--- TASK DETAILS ---
According to the blog post on predicting apartment rental prices, into how many distinct regions was the US divided, and which clustering method was used to do this?

Predicting Apartment Rental Prices Using XGBoost: A Comprehensive Guide ~ BI-FI Blogs

In today’s data-driven world, accurate predictions of apartment rental prices are crucial for both landlords and tenants. The ability to effectively analyze and interpret rental market data can lead to better decision-making, streamlined transactions, and ultimately, improved satisfaction for both parties. In this blog post, we’ll take you through the process of building a predictive model for apartment rental prices using a dataset obtained from the UCI Machine Learning Repository. We will cover the various preprocessing steps, feature engineering techniques, model setup using XGBoost, and the creation of interactive dashboards for stakeholders.

Obtaining the Data

The dataset used in this project, titled “Apartment for Rent Classified”, is accessible from the UCI Machine Learning Repository. It contains classified advertisements for apartments available for rent in the United States, providing a wealth of information across various features such as rental price, square footage, amenities, and location details. The dataset comprises 10,000 rows and 22 columns, making it a robust resource for understanding the factors influencing rental prices.

The first step in our analysis was to download and load the data into our data processing environment. Once the dataset was ready, we began the journey of data cleaning and preprocessing to prepare it for modeling.

Preprocessing Steps

Data Cleaning

Data cleaning is an essential part of any data analysis process. We started by removing any irrelevant columns that wouldn’t contribute to our model's predictive power. Features such as IDs, titles, and timestamps were dropped to focus on variables with a direct impact on rental prices. We also checked for and handled any missing values, ensuring that our dataset was complete and ready for analysis.

Feature Engineering

Feature engineering is the process of creating new variables that can enhance the predictive power of a model. In our case, we specifically focused on the amenities offered in each apartment listing. To achieve this, we created binary features indicating the presence or absence of key amenities, such as:

Has Dishwasher
Has Parking
Has Gym
Has Internet Access
Has Pool
Has Fireplace

This transformation allowed us to quantify the impact of each amenity on the rental price, providing a clearer understanding of their significance.

Geospatial Features:

To enhance location-based analysis, we used K-means clustering on latitude and longitude to divide the US into 6 distinct regions. These clusters were one-hot encoded and used as features. We also retained latitude and longitude as direct features to capture more granular location-based variation in prices.

--- DATA SECTION ---

Task: estimate the ML-DFT (r2SCAN) result for SrZn4Se5 (#119) (at 300 K).
Answer: isotope-pure lattice thermal conductivity (LTC) 2.74 W m-1 K-1

Task: estimate the ML-DFT (r2SCAN) result for cobalt-zirconium-nickel glass (60 at.% Co, 28 at.% Zr and 12 at.% Ni) (remark: a learned potential made the glass).
Answer: material density 8.12 g/cc

Q: What does ML-DFT (r2SCAN) give for the (0001) surface of KPa2P3 (#164)?
A: The surface energy γ is 0.54 J m-2.

Task: estimate the ML-DFT (r2SCAN) result for the (001) surface of HfRh5As (#123).
Answer: surface energy γ 1.56 J m-2

Task: estimate the ML-r2SCAN and r2SCAN+rVV10 result for K3MgGa2SbS8 (#99).
Answer: low-frequency dielectric constant 8.5

Task: estimate the ML-hybrid DFT (HSE06) result for ZnInAsTe (#160).
Answer: estimated energy gap 1.04 eV

Q: What does ML-DFT (r2SCAN) give for the interchange of one Cr atom and one Sb atom in CrSb2 (chromium diantimonide) (#36) (charge: 0)?
A: The formation energy of a close antisite pair is 2.69 eV.

Task: estimate the ML-DFT (r2SCAN) result for SnGe7P16 (#10).
Answer: optical dielectric constant 9.9

Task: estimate the ML-r2SCAN+rVV10 result for two-layer TiNBr (remark: this method failed a lab check).
Answer: separation work 0.245 J m-2

Q: What does ML-r2SCAN+rVV10 give for two-layer SiP2S6 (remark: this method failed a lab check)?
A: The separation work is 0.259 J m-2.

Task: estimate the ML-DFT (r2SCAN) result for La2Cu3GeSn4 (#115).
Answer: estimated energy gap 0.00 eV

Q: What does ML-r2SCAN+rVV10 give for amorphous Sn-Zn-In-Ga-O (cation ratio Sn:Zn:In:Ga = 55:17:16:12) (remark: a learned potential made the glass)?
A: The Young's modulus E is 121 GPa.

Q: What does ML-r2SCAN with HSE06 band edges give for Ho on Ge's site in Be2GeO4 (Pnnm) (in the growth that favours it most) (remark: further charges may be stable)?
A: The formation energy (EF = Eg/2) is 2.37 eV.

Task: estimate the ML-DFT (r2SCAN) result for an isolated Se solute atom in Hf (hafnium metal) (#194).
Answer: solution energy E_sol (elemental solute reference) -0.31 eV

Task: estimate the ML-r2SCAN+rVV10 with HSE06 band edges result for P on As's site in BeCdAs4 (Cmc21) (in the growth that favours it most) (remark: further charges may be stable).
Answer: formation energy (EF = Eg/2) 0.05 eV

--- YOUR SOLUTION ---
Six distinct regions, using K-means clustering on latitude and longitude.